**What is needed**
Going by the text on custodial investigation, please state what kind of place the detainee is brought to for questioning.

**Excerpt to read**
>>>>

Custodial investigation
According to People v. Marra,(G.R. No. 108494, September 20, 1994) custodial investigation
involves any questioning initiated by law enforcement authorities after a
person is taken into custody or otherwise deprived of his freedom of action in
any significant manner. The safeguards during custodial investigation begin to
operate as soon as the investigation ceases to be a general inquiry into a
still unsolved crime, and the interrogation is then focused on a particular
suspect who has been taken into custody and to whom the police would then
direct interrogatory questions that tend to elicit incriminating statements.
The situation contemplated is more precisely described as one where –
After a person is arrested and his custodial investigation begins a confrontation arises which at best may be termed unequal. The detainee is brought to an army camp or police headquarters and there questioned and cross-examined not only by one but as many investigators as may be necessary to break down his morale. He finds himself in a strange and unfamiliar surrounding, and every person he meets he considers hostile to him. The investigators are well-trained and seasoned in their work. They employ all the methods and means that experience and study has taught them to extract the truth, or what may pass for it, out of the detainee. Most detainees are unlettered and are not aware of their constitutional rights.

<<<<

**Source information**

>>>>

crystal, theory, remark, result
rhombohedral Ba2NF(10-14) on top of ferroelectric orthorhombic HfO2(110), ML-r2SCAN+rVV10 with HSE06 band edges, -, valence-band offset (Ba2NF minus HfO2) 2.59 eV
P4/nmm TmOI(001) on Pca21 HfO2(100), ML-r2SCAN+rVV10 with HSE06 band edges, 4f levels left out, valence-band offset (TmOI minus HfO2) 1.84 eV
F-43m ZnSe(110) on R-3m Sr2NI(10-14), ML-r2SCAN+rVV10 with HSE06 band edges, -, valence-band offset (ZnSe minus Sr2NI) -0.61 eV
4H SiC(11-20) on top of trigonal SrGeTeO6(11-22), ML-r2SCAN+rVV10 with HSE06 band edges, -, valence-band offset (SiC minus SrGeTeO6) 3.11 eV
P42/nmc HfO2(101) on I4/mmm Ba2ZrO4(001), ML-r2SCAN+rVV10 with HSE06 band edges, -, valence-band offset (HfO2 minus Ba2ZrO4) -0.87 eV
cubic AgCl(100) on top of rhombohedral NaLuS2(10-14), ML-r2SCAN+rVV10 with HSE06 band edges, -, valence-band offset (AgCl minus NaLuS2) -0.26 eV
P21/c Sr2B2O5(001) on I-42d CuGaS2(110), ML-r2SCAN+rVV10 with HSE06 band edges, -, valence-band offset (Sr2B2O5 minus CuGaS2) -2.83 eV
double perovskite Ca3WO6(010) on top of half-Heusler TaRuSb(110), ML-r2SCAN+rVV10 with HSE06 band edges, -, valence-band offset (Ca3WO6 minus TaRuSb) -3.67 eV
tetragonal LaOBr(001) on top of cubic LiCl(100), ML-r2SCAN+rVV10 with HSE06 band edges, -, valence-band offset (LaOBr minus LiCl) 0.16 eV
tetragonal SnO2(110) on top of cubic Ge(100), ML-r2SCAN+rVV10 with HSE06 band edges, -, valence-band offset (SnO2 minus Ge) -3.17 eV
hexagonal BaAgSb(0001) on top of cubic InAs(110), ML-r2SCAN+rVV10 with HSE06 band edges, -, valence-band offset (BaAgSb minus InAs) 1.08 eV
cubic Rb2TeCl6(110) on top of tetragonal PtS(112), ML-r2SCAN+rVV10 with HSE06 band edges, -, valence-band offset (Rb2TeCl6 minus PtS) -1.85 eV
orthorhombic RbO(011) on top of orthorhombic Ba2ZnAs2(010), ML-r2SCAN+rVV10 with HSE06 band edges, -, valence-band offset (RbO minus Ba2ZnAs2) -1.28 eV
P4/mbm RbAlF4(001) on P43212 ZnP2(001), ML-r2SCAN+rVV10 with HSE06 band edges, -, valence-band offset (RbAlF4 minus ZnP2) -2.94 eV
cubic MgTe2(110) on top of tetragonal Ca4As2O(001), ML-r2SCAN+rVV10 with HSE06 band edges, -, valence-band offset (MgTe2 minus Ca4As2O) -0.23 eV
Ibam Na3AgO2(110) on Fd-3m Ge(111), ML-r2SCAN+rVV10 with HSE06 band edges, -, valence-band offset (Na3AgO2 minus Ge) -1.41 eV
"orthorhombic CdP2(100) on top of cubic Cs2TeCl6(111), coincidence cell 2", ML-r2SCAN+rVV10 with HSE06 band edges, -, valence-band offset (CdP2 minus Cs2TeCl6) 2.20 eV
P63/mmc WSe2(0001) on P42/mmc PtS(101), ML-r2SCAN+rVV10 with HSE06 band edges, -, valence-band offset (WSe2 minus PtS) 0.28 eV
Pa-3 RuTe2(111) on P63/mmc MoS2(0001), ML-r2SCAN+rVV10 with HSE06 band edges, -, valence-band offset (RuTe2 minus MoS2) -0.32 eV
P63/mmc LiNbO2(0001) on Cmc21 Si2N2O(110), ML-r2SCAN+rVV10 with HSE06 band edges, -, valence-band offset (LiNbO2 minus Si2N2O) 3.17 eV
chalcopyrite AgGaTe2(110) on top of B1 MgO(100), ML-r2SCAN+rVV10 with HSE06 band edges, -, valence-band offset (AgGaTe2 minus MgO) 1.50 eV
tetragonal MnF2(100) on top of trigonal GeO2(10-10), ML-r2SCAN+rVV10 with HSE06 band edges, -, valence-band offset (MnF2 minus GeO2) 2.28 eV
Fm-3m LiCl(100) on P-3m1 CaMg2As2(0001), ML-r2SCAN+rVV10 with HSE06 band edges, -, valence-band offset (LiCl minus CaMg2As2) -4.37 eV
hexagonal MnTe(11-20) on top of cubic GaSb(110), ML-r2SCAN+rVV10 with HSE06 band edges, -, valence-band offset (MnTe minus GaSb) -0.29 eV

<<<<

**Exercise answer**
An army camp or police headquarters.